According to pop-music lore, it was Paul McCartney who told Michael Jackson that music publishing rights were “a good investment,” only to have the young whippersnapper turn around and buy the (very valuable) rights to The Beatles’ back catalog. And Jackson’s investment—he bought ATV Music Publishing at a net cost of $41.5 million in 1985, and merged it with Sony Music Publishing in 1995—has paid off: Although reports vary, the joint venture, which owns the publishing rights to everything from Donny Osmond to Eminem to Taylor Swift, now pulls in more than a billion dollars a year in royalties.

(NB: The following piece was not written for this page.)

["Si", 0.8328, 1.0, 0.0549], ["Si", 0.6648, 0.165, 0.0545], ["Si", 0.8337, 0.5003, 0.0551], ["Si", 0.9982, 0.8341, 0.0542], ["Si", 0.9989, 0.3338, 0.0551], ["C", 0.1667, 0.5, 0.0688], ["C", 0.3333, 0.8333, 0.0688], ["C", 0.1667, 1.0, 0.0688], ["C", 0.3333, 0.3333, 0.0688], ["C", 0.5, 0.6667, 0.0688], ["C", 0.5, 0.1667, 0.0688], ["C", 0.6667, 0.5, 0.0688], ["C", 0.8333, 0.8333, 0.0688], ["C", 0.6667, 1.0, 0.0688], ["C", 0.8333, 0.3333, 0.0688], ["C", 0.0, 0.6667, 0.0688], ["C", 0.0, 0.1667, 0.0688], ["Si", 0.1667, 0.5, 0.1103], ["Si", 0.3333, 0.8333, 0.1103], ["Si", 0.1667, 1.0, 0.1103], ["Si", 0.3333, 0.3333, 0.1103], ["Si", 0.5, 0.6667, 0.1103], ["Si", 0.5, 0.1667, 0.1103], ["Si", 0.6667, 0.5, 0.1103], ["Si", 0.8333, 0.8333, 0.1103], ["Si", 0.6667, 1.0, 0.1103], ["Si", 0.8333, 0.3333, 0.1103], ["Si", 0.0, 0.6667, 0.1103], ["Si", 0.0, 0.1667, 0.1103], ["C", 0.1667, 0.6667, 0.1242], ["C", 0.3333, 0.0, 0.1242], ["C", 0.1667, 0.1667, 0.1242], ["C", 0.3333, 0.5, 0.1242], ["C", 0.5, 0.8333, 0.1242], ["C", 0.5, 0.3333, 0.1242], ["C", 0.6667, 0.6667, 0.1242], ["C", 0.8333, 0.0, 0.1242], ["C", 0.6667, 0.1667, 0.1242], ["C", 0.8333, 0.5, 0.1242], ["C", 0.0, 0.8333, 0.1242], ["C", 0.0, 0.3333, 0.1242], ["Si", 0.1667, 0.6667, 0.1655], ["Si", 0.3333, 0.0, 0.1655], ["Si", 0.1667, 0.1667, 0.1655], ["Si", 0.3333, 0.5, 0.1655], ["Si", 0.5, 0.8333, 0.1655], ["Si", 0.5, 0.3333, 0.1655], ["Si", 0.6667, 0.6667, 0.1655], ["Si", 0.8333, 0.0, 0.1655], ["Si", 0.6667, 0.1667, 0.1655], ["Si", 0.8333, 0.5, 0.1655], ["Si", 0.0, 0.8333, 0.1655], ["Si", 0.0, 0.3333, 0.1655], ["C", 1.0, 0.5, 0.1792], ["C", 0.1667, 0.8333, 0.1792], ["C", 0.0, 0.0, 0.1792], ["C", 0.1667, 0.3333, 0.1792], ["C", 0.3333, 0.6667, 0.1792], ["C", 0.3333, 0.1667, 0.1792], ["C", 0.5, 0.5, 0.1792], ["C", 0.6667, 0.8333, 0.1792], ["C", 0.5, 1.0, 0.1792], ["C", 0.6667, 0.3333, 0.1792], ["C", 0.8333, 0.6667, 0.1792], ["C", 0.8333, 0.1667, 0.1792], ["Si", 1.0, 0.5, 0.2207], ["Si", 0.1667, 0.8333, 0.2207], ["Si", 0.0, 0.0, 0.2207], ["Si", 0.1667, 0.3333, 0.2207], ["Si", 0.3333, 0.6667, 0.2207], ["Si", 0.3333, 0.1667, 0.2207], ["Si", 0.5, 0.5, 0.2207], ["Si", 0.6667, 0.8333, 0.2207], ["Si", 0.5, 1.0, 0.2207], ["Si", 0.6667, 0.3333, 0.2207], ["Si", 0.8333, 0.6667, 0.2207], ["Si", 0.8333, 0.1667, 0.2207], ["C", 0.1667, 0.6667, 0.2345], ["C", 0.3333, 0.0, 0.2345], ["C", 0.1667, 0.1667, 0.2345], ["C", 0.3333, 0.5, 0.2345], ["C", 0.5, 0.8333, 0.2345], ["C", 0.5, 0.3333, 0.2345], ["C", 0.6667, 0.6667, 0.2345], ["C", 0.8333, 0.0, 0.2345], ["C", 0.6667, 0.1667, 0.2345], ["C", 0.8333, 0.5, 0.2345], ["C", 0.0, 0.8333, 0.2345], ["C", 0.0, 0.3333, 0.2345], ["H", 0.1667, 0.6667, 0.2579], ["H", 0.3333, 0.0, 0.2579], ["H", 0.1667, 0.1667, 0.2579], ["H", 0.3333, 0.5, 0.2579], ["H", 0.5, 0.8333, 0.2579], ["H", 0.5, 0.3333, 0.2579], ["H", 0.6667, 0.6667, 0.2579], ["H", 0.8333, 0.0, 0.2579], ["H", 0.6667, 0.1667, 0.2579], ["H", 0.8333, 0.5, 0.2579], ["H", 0.0, 0.8333, 0.2579], ["H", 0.0, 0.3333, 0.2579], ["O", 0.9776, 0.1859, 0.9133], ["N", 0.4323, 0.0919, 0.7993], ["O", 0.0501, 0.7805, 0.7421], ["N", 0.6105, 0.1974, 0.6939], ["O", 0.9561, 0.5618, 0.8576], ["N", 0.039, 0.6822, 0.688], ["Si", 0.6611, 0.3161, 0.6673], ["N", 0.034, 0.5338, 0.9615], ["N", 0.1651, 0.4821, 0.9137], 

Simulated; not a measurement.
{"series": "Clusters of 3 atoms on bare α-MoO₃(010)", "what_changes": "the metal", "about": "These values are gathered from the members' own records, and the series may have further members that aren't given here. A pair of members is compared in the methods that have both. The methods disagree on it if two put it in opposite orders, each by more than any stated margin, and it's otherwise too close to tell if one is within that margin. Signs are counted likewise. A percentage is null where the mean size is within the margin. Agreement between methods doesn't show that they're right.", "quantities": [{"quantity": "heaped less flat, for the whole cluster (positive if flat is lower), in eV", "methods_and_checks": ["Slab DFT in our DFT code, on the lowest flat and heaped clusters that a search with learned potentials and DFT found. Each semilocal method relaxed those, and any hybrid's or VASP's values are single points. A positive binding is a gain. A cluster is heaped if an atom sits on top of others, or stands over 1.2 Å above one and clearly further from the slab, so an upright one counts. Any other is called flat, and can be tilted, puckered or even three-dimensional. Either may be a saddle. This method missed our own marks against measurements. In r²SCAN+rVV10, dimers' binding on metals had a median error of 47% (0.09 eV; always guessing the measured median gives 34%), too strong in 6 of 14, with the right sign in 10 of 11 changes over 0.1 eV. Lone atoms' binding, nearly all on metals, had a median error of 26% (0.53 eV; always guessing the measured median gives 15%), too strong in 21 of 26, with the right sign in 48 of 62 changes over 0.1 eV. Whether the flat cluster of six is the lower gave the observed wetting in 50 of 59 pairs, and wrongly said 'wets' in 9 and 'does not wet' in 0, while guessing that metals alone are wetted gets 50. No nitride, silica or passivated face was among these."], "members": [{"member": "Cu", "note": "Its own record lists doubts.", "r²SCAN+rVV10": 0.5, "PBEsol": 0.25, "rev-vdW-DF2": 0.14}, {"member": "Ir", "note": "Its own record lists doubts.", "r²SCAN+rVV10": 0.88, "PBEsol": 1.12, "rev-vdW-DF2": 1.13}, {"member": "Mo", "note": "Its heaped form reaches 2.0 Å deeper than the flat one, into the surface or a hollow of it, and so isn't a mound on top. Its own record lists doubts.", "r²SCAN+rVV10": -0.32, "PBEsol": -0.32, "rev-vdW-DF2": 0.01}, {"member": "Rh", "note": "Its heaped form reaches 2.0 Å deeper than the flat one, into the surface or a hollow of it, and so isn't a mound on top. Its own record lists doubts.", "r²SCAN+rVV10": 0.22, "PBEsol": 0.08, "rev-vdW-DF2": 0.23}, {"member": "Ru", "note": "Its heaped form reaches 1.8 Å deeper than the flat one, into the surface or a hollow of it, and so isn't a mound on top. Its own record lists doubts.", "r²SCAN+rVV10": 0.84, "PBEsol": 0.59, "rev-vdW-DF2": 0.65}, {"member": "W", "note": "Its flat form's atoms differ in height by 1.7 Å, so that form isn't a level layer. Its own record lists doubts.", "r²SCAN+rVV10": -0.37, "PBEsol": -0.47, "rev-vdW-DF2": -0.67}], "agreement": {"margin": 0.05, "all methods": {"on_each_member's_sign": {"agree": 5, "disagree": 0, "too_close_to_tell": 1}, "on_each_pair's_order": {"agree": 12, "disagree": 1, "too_close_to_tell": 2}}, "PBEsol against r²SCAN+rVV10": {"on_each_member's_sign": {"agree": 6, "disagree": 0}, "on_each_pair's_order": {"agree": 13, "disagree": 0, "too_close_to_tell": 2}, "mean_difference": -0.0833, "mean_absolute_difference_as_percent_of_the_mean_size": 31.3, "mean_absolute_difference_in_changes_between_members_as_percent_of_their_mean_size": 32.4}, "rev-vdW-DF2 against r²SCAN+rVV10": {"on_each_member's_sign": {"agree": 5, "disagree": 0, "too_close_to_tell": 1}, "on_each_pair's_order": {"agree": 12, "disagree": 1, "too_close_to_tell": 2}, "mean_difference": -0.0433, "mean_absolute_difference_as_percent_of_the_mean_size": 46.0, "mean_absolute_difference_in_changes_between_members_as_percent_of_their_mean_size": 52.9}}}, {"quantity": "binding per atom, against lone adatoms, in eV", "methods_and_checks": ["Slab DFT in our DFT code, on the lowest flat and heaped clusters that a search with learned potentials and DFT found. Each semilocal method relaxed those, and any hybrid's or VASP's values are single points. A positive binding is a gain. A cluster is heaped if an atom sits on top of others, or stands over 1.2 Å above one and clearly further from the slab, so an upright one counts. Any other is called flat, and can be tilted, puckered or even three-dimensional. Either may be a saddle. This method missed our own marks against measurements. In r²SCAN+rVV10, dimers' binding on metals had a median error of 47% (0.09 eV; always guessing the measured median gives 34%), too strong in 6 of 14, with the right sign in 10 of 11 changes over 0.1 eV. Lone atoms' binding, nearly all on metals, had a median error of 26% (0.53 eV; always guessing the measured median gives 15%), too strong in 21 of 26, with the right sign in 48 of 62 changes over 0.1 eV. Whether the flat cluster of six is the lower gave the observed wetting in 50 of 59 pairs, and wrongly said 'wets' in 9 and 'does not wet' in 0, while guessing that metals alone are wetted gets 50. No nitride, silica or passivated face was among these."], "members": [{"member": "Cu", "note": "Its own record lists doubts.", "r²SCAN+rVV10": 0.03, "PBEsol": -0.04, "rev-vdW-DF2": -0.1}, {"member": "Ir", "note": "Its own record lists doubts.", "r²SCAN+rVV10": 0.43, "PBEsol": 0.51, "rev-vdW-DF2": 0.47}, {"member": "Mo", "note": "Its heaped form reaches 2.0 Å deeper than the flat one, into the surface or a hollow of it, and so isn't a mound on top. Its own record lists doubts.", "r²SCAN+rVV10": 0.27, "PBEsol": 0.47, "rev-vdW-DF2": 0.38}, {"member": "Rh", "note": "Its heaped form reaches 2.0 Å deeper than the flat one, into the surface or a hollow of it, and so isn't a mound on top. Its own record lists doubts.", "r²SCAN+rVV10": 0.25, "PBEsol": 0.41, "rev-vdW-DF2": 0.36}, {"member": "Ru", "note": "Its heaped form reaches 1.8 Å deeper than the flat one, into the surface or a hollow of it, and so isn't a mound on top. Its own record lists doubts.", "r²SCAN+rVV10": 0.67, "PBEsol": 0.81, "rev-vdW-DF2": 0.77}, {"member": "W", "note": "Its flat form's atoms differ in height by 1.7 Å, so that form isn't a level layer. Its own record lists doubts.", "r²SCAN+rVV10": -0.35}], "agreement": {"margin": 0.04, "all methods": {"on_each_member's_sign": {"agree": 4, "disagree": 0, "too_close_to_tell": 1}, "on_each_pair's_order": {"agree": 8, "disagree": 0, "too_close_to_tell": 2}}, "PBEsol against r²SCAN+rVV10": {"on_each_member's_sign": {"agree": 4, "disagree": 0, "too_close_to_tell": 1}, "on_each_pair's_order": {"agree": 8, "disagree": 0, "too_close_to_tell": 2}, "mean_difference": 0.102, "mean_absolute_difference_as_percent_of_the_mean_size": 39.4, "mean_absolute_difference_in_changes_between_members_as_percent_of_their_mean_size": 42.5}, "rev-vdW-DF2 against r²SCAN+rVV10": {"on_each_member's_sign": {"agree": 4, "disagree": 0, "too_close_to_tell": 1}, "on_each_pair's_order": {"agree": 9, "disagree": 0, "too_close_to_tell": 1}, "mean_difference": 0.046, "mean_absolute_difference_as_percent_of_the_mean_size": 29.7, "mean_absolute_difference_in_changes_between_members_as_percent_of_their_mean_size": 37.7}}}, {"quantity": "energy per atom over the bulk metal, in eV", "methods_and_checks": ["Slab DFT in our DFT code, on the lowest flat and heaped clusters that a search with learned potentials and DFT found. Each semilocal method relaxed those, and any hybrid's or VASP's values are single points. A positive binding is a gain. A cluster is heaped if an atom sits on top of others, or stands over 1.2 Å above one and clearly further from the slab, so an upright one counts. Any other is called flat, and can be tilted, puckered or even three-dimensional. Either may be a saddle. This method missed our own marks against measurements. In r²SCAN+rVV10, dimers' binding on metals had a median error of 47% (0.09 eV; always guessing the measured median gives 34%), too strong in 6 of 14, with the right sign in 10 of 11 changes over 0.1 eV. Lone atoms' binding, nearly all on metals, had a median error of 26% (0.53 eV; always guessing the measured median gives 15%), too strong in 21 of 26, with the right sign in 48 of 62 changes over 0.1 eV. Whether the flat cluster of six is the lower gave the observed wetting in 50 of 59 pairs, and wrongly said 'wets' in 9 and 'does not wet' in 0, while guessing that metals alone are wetted gets 50. No nitride, silica or passivated face was among these."], "members": [{"member": "Cu", "note": "Its own record lists doubts.", "r²SCAN+rVV10": 1.07, "PBEsol": 1.12, "rev-vdW-DF2": 0.99}, {"member": "Ir", "note": "Its own record lists doubts.", "r²SCAN+rVV10": 2.85, "PBEsol": 2.78, "rev-vdW-DF2": 2.69}, {"member": "Mo", "note": "Its heaped form reaches 2.0 Å deeper than the flat one, into the surface or a hollow of it, and so isn't a mound on top. Its own record lists doubts.", "r²SCAN+rVV10": 0.9, "PBEsol": 0.8, "rev-vdW-DF2": 0.95}, {"member": "Rh", "note": "Its heaped form reaches 2.0 Å deeper than the flat one, into the surface or a hollow of it, and so isn't a mound on top. Its own record lists doubts.", "r²SCAN+rVV10": 2.05, "PBEsol": 2.04, "rev-vdW-DF2": 1.99}, {"member": "Ru", "note": "Its heaped form reaches 1.8 Å deeper than the flat one, into the surface or a hollow of it, and so isn't a mound on top. Its own record lists doubts.", "r²SCAN+rVV10": 2.21, "PBEsol": 2.19, "rev-vdW-DF2": 2.19}, {"member": "W", "note": "Its flat form's atoms differ in height by 1.7 Å, so that form isn't a level layer. Its own record lists doubts.", "r²SCAN+rVV10": 1.56, "PBEsol": 1.32, "rev-vdW-DF2": 1.35}], "agreement": {"margin": 0.04, "all methods": {"on_each_member's_sign": {"agree": 6, "disagree": 0}, "on_each_pair's_order": {"agree": 14, "disagree": 0, "too_close_to_tell": 1}}, "PBEsol against r²SCAN+rVV10": {"on_each_member's_sign": {"agree": 6, "disagree": 0}, "on_each_pair's_order": {"agree": 15, "disagree": 0}, "mean_difference": -0.065, "mean_absolute_difference_as_percent_of_the_mean_size": 4.6, "mean_absolute_difference_in_changes_between_members_as_percent_of_their_mean_size": 13.0}, "rev-vdW-DF2 against r²SCAN+rVV10": {"on_each_member's_sign": {"agree": 6, "disagree": 0}, "on_each_pair's_order": {"agree": 14, "disagree": 0, "too_close_to_tell": 1}, "mean_difference": -0.08, "mean_absolute_difference_as_percent_of_the_mean_size": 5.5, "mean_absolute_difference_in_changes_between_members_as_percent_of_their_mean_size": 12.7}}}]}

In his lifetime, Jackson always refused to sell his share of the company. But his death in 2009 left his estate more than $500 million in debt, only part of which has been paid off through posthumous album sales. So his estate has arranged a deal with Sony, selling Jackson’s half of the company for a reported $750 million; what’s left after the debts are all paid off will be put into a trust fund for Jackson’s children. (Those looking for a sobering reminder of the inevitable death-march of time are welcome to look up current pictures of those kids, the youngest of whom is 14 and no longer going by the nickname “Blanket.”) Jackson‘s children will also retain a 10 percent interest in EMI Music Publishing, as well as the master tapes and publishing rights to their father’s music, which will continue to pay dividends as long as “Thriller” plays on the radio nonstop every Halloween.